When you host friends for dinner as often as we do you sometimes run low on inspiration. Luckily there are a host of websites, TV programs, cookbooks and magazines aimed at helping you find something to try. I believe the inspiration for this came from an copy of Food Network Magazine that I thumbed through while at my doctor’s office.

I used pork loin “roast” for this recipe. A pork tenderloin would also work however the cooking time would be less.

Mustard-glazed Pork Loin
Servings: 4-6
Prep time: 5 minutes
Total time: 45 minutes

Ingredients:

  • a 2 lb. pork loin
  • kosher salt and freshly ground black pepper
  • 1 Tbsp. vegetable oil
  • 1 Tbsp. whole grain mustard
  • heaping Tbsp. Dijon
  • 3 Tbsp. cider vinegar
  • 1 Tbsp. maple syrup

Directions:

  1. Place a rack in the center of the oven and preheat the oven to 375°F.
  2. Pat the pork loin dry and then sprinkle generously with salt and pepper.
  3. Mix the mustards, vinegar and maple syrup together and set aside.
  4. Add the oil to a oven-safe heavy bottomed skillet and heat on high until the oil shimmers. Sear the pork on all sides until nicely browned.
  5. Remove the pan from the heat and brush the pork with about 1/2 the glaze. Transfer the skillet to the oven and roast for 15 minutes. Brush on the remainder of the glaze, rotate the skillet 180°’s and roast another 15 minutes.
  6. Check the temperature of your pork roast. If it hasn’t reached 145°F on an instant-read thermometer then roast in 5 minute increments until it reaches that temp. If it has reached that temp then remove the skillet from the oven and transfer the roasts to a cutting board. Allow them to rest for 10 minutes before cutting.

Notes:
I thought this paired very well with Za’atar Roasted Sweet Potatoes that I served that night. The savory glaze, with a hint of sweetness matched the earthy sweetness of the side dish really nicely.

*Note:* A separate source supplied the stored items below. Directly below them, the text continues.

Calculations on a sheet of HfPt2SSe5 (-1% uniaxial strain along a shortest lattice vector) with GGA-PBE (remark: doubtful) yield a valence band maximum below the vacuum level of 5.43 eV.

With LAK, we obtain for ordered AlAs0.75Sb0.25 [Pmm2] an average volume per atom of 25.2 Å³ per atom.

Calculations on Ba2TiSnO6 [P4/mmm] (-0.75% biaxial strain in the (001) plane) with GGA-PBE yield a strain energy per atom of 1.597 meV/atom and a mean biaxial stress (tension positive) of -2.280 GPa.

With HSE06@PBE, we obtain for Hf2PbBaO6 [P4/mmm] (at 2.5 GPa) a calculated bandgap of 4.90 eV.

With PET-OMAD-S+D3(BJ) (machine-learned potential), we obtain for In4PAs3 [Cmm2] (+2.4% biaxial strain in the (100) plane) (remark: without LO-TO splitting) an ω_max(Γ) of 305 cm⁻¹.

Calculations on HfSiC2 [P3m1] with PET-OMat-S (machine-learned potential) yield a lowest zone-centre optic mode frequency (negative when imaginary) of 38.29 cm⁻¹.

Calculations on Cd3Pd3Sb2 [Pm] ((010)-plane biaxial strain: +2%) with GGA-PBEsol yield a lattice constant a of 5.531 Å, a unit-cell edge length b of 4.356 Å, a lattice constant c of 6.723 Å, a mass density of 9.601 g/cm³, a ⟨dNN⟩ of 2.740 Å and a distance from antimony to the closest atom in its first coordination shell of 2.673 Å.

With SevenNet-0 (machine-learned potential), we obtain for Li5In3O4 [C2/m] a ΔHf of -1.21 eV per atom.

With rev-vdW-DF2, we obtain for B6N5P [Cm] ((001)-plane biaxial strain: +1.6%) an average volume per atom of 10.8 Å³ per atom.

Calculations on MgZnO2 [P-4m2] (+3.6% shear strain between [110] and [001]) with rigid-ion Morse (force field) yield a lowest zone-centre optic mode frequency (negative when imaginary) of 125.7 cm⁻¹.

With HSE03, we obtain for LuInO3 [C2/m] a calculated bandgap of 3.83 eV.

Calculations on ordered AlP0.2As0.8 [R3m] with r2SCAN meta-GGA yield a mass density of 3.456 g/cm³, a ⟨dNN⟩ of 2.429 Å, a lattice constant a of 3.984 Å, a lattice constant c of 48.81 Å and a mean bond length between the Al site and its 4 nearest neighbours of 2.440 Å.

Za’atar Roasted Sweet Potatoes

Za’atar is a spice blend used in Middle Eastern cooking consisting of sumac, thyme, white sesame seeds and salt. In this recipe it lends a slight lemony flavor to, and enhances the earthy scent of, some lovely sweet potatoes.

Sumac Roasted Sweet Potatoes
Servings: 4-6
Prep time: 5 minutes
Total time: 30-35 minutes

Ingredients:

  • 3 lbs. sweet potatoes
  • 3 Tbsp. olive oil
  • 2 tsp. za’atar
  • 1 tsp. ground sumac

Directions:

  1. Place oven rack in the center of the oven and preheat it to 425°F. Line a rimmed baking pan with parchment.
  2. Peel sweet potatoes and dice into 1″ cubes.
  3. Toss sweet potatoes with the olive oil and spices. Transfer to the prepared pan and spread into a single layer.
  4. Roast for 25-30 minutes, tossing the potatoes and redistributing into a single layer half way through cooking.